Safely under the fig leaf of "education" the new books and television programmes went straight to the heart of the busy parent who felt they had to plop the baby in front of the screen. Babies were not being left alone. They were being educated, these products and programmes promised. Now, Gregory Thomas writes, a quarter of all children under two in the US have a television in their bedroom.

There is something Orwellian and nightmarish about the scenario the Manhattan mother of two paints in her book, which is written in straightforward reporting style. Rattling round in the spotless minds of small children who live in a pre-language world are the "spokescharacters" who will later loom up on the supermarket shelves within reach of their small hands.

Her second daughter Frankie uttered "Dora" as one of her first words, even though she had never seen the cartoon. Last Halloween the rebellious three-year-old insisted to her mother that she wanted to dress up as Barbie.

"Nobody had put all the pieces together and I was really surprised that I didn't find more obvious villains," Gregory Thomas says. "Kids' marketers had a vague idea that it might work and they were just generally thinking about the next big hit and not the long-term effect.

"A licensed product is only going to take off if everything becomes covered in Shrek or whatever but there was no research about how infants and toddlers process media. People say about the programmes aimed at the nought-to-threes, 'oh but she loves it,' but if we gave her whiskey would she love that too?"

In the book she outlines some of the research available about how children watch television. "PET scans of five- and six-year-olds watching television show 17 different areas being stimulated.
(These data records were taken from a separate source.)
Within r²SCAN+rVV10, orthorhombic Na₃SnBi₂ (Fmm2, no. 42) is found to have a minimum plasma energy over polarizations of 2.31 eV, a middle principal plasma frequency normalised by the highest of 0.93, a solar absorptivity of a planar surface of 33 %, a light transmittance τ_v of a layer of thickness 10 nm under daylight illumination of 49 %, a quasi-static Q_LSPR (−ε_1/ε_2) at 1064 nm of 0.26 and a R(1064 nm) of 76 %.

DFT results

hexagonal BaInP in P6₃/mmc; RPA@r²SCAN (remark: doubtful: it includes the strain energy of another functional's geometry); formation energy -0.57 eV per atom
orthorhombic In₇AlSb₈ in Pmm2; r²SCAN; formation energy 0.00 eV per atom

Computed values

β-O₈Pb₃V₂
functional: r²SCAN
energy above the convex hull: 0.0 meV atom⁻¹
cohesive energy of the solid: 5.19 eV atom⁻¹
volumetric mass density: 7.01 g/cc
ΔH_f (incl. SOC): -1.998 eV atom⁻¹
measured: formation enthalpy -2374 kJ/mol (298 K)

CuF₁₂Pt₂ (P-1, #2)
functional: r²SCAN+U+rVV10
resistivity–mean free path product along the worst axis: 128 ×10⁻¹⁶ Ω m²
current spin polarization: -100 %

In babies, the same scans show that there aren't even the synaptic connections between those areas."

The most frightening line in the book is the suggestion that rather than being contented, the baby gazing wide-eyed at the screen could be being "riveted into a low-level seizure state".

"Babies are not getting any of the underlying narrative or the positive social message. They're only getting character recognition, and the characters are selling them something. So Elmo or LaLa are the Nike swoosh. These are lifestyle brands, not teachers." These programmes need to come with health warnings, she argues, that they are not suitable for infants.

Gregory Thomas insists her book is a work of journalism, reporting the facts rather than offering advice to parents. "I hate preachy. I think it's obnoxious." But there is clear advice to those who are looking for it. "There is no reason to show anybody under the age of two or even three television," she says. "But that's such a personal decision, and one thing the research has shown is that you should always ask questions about what you are seeing and try to get your child to decode what they're seeing."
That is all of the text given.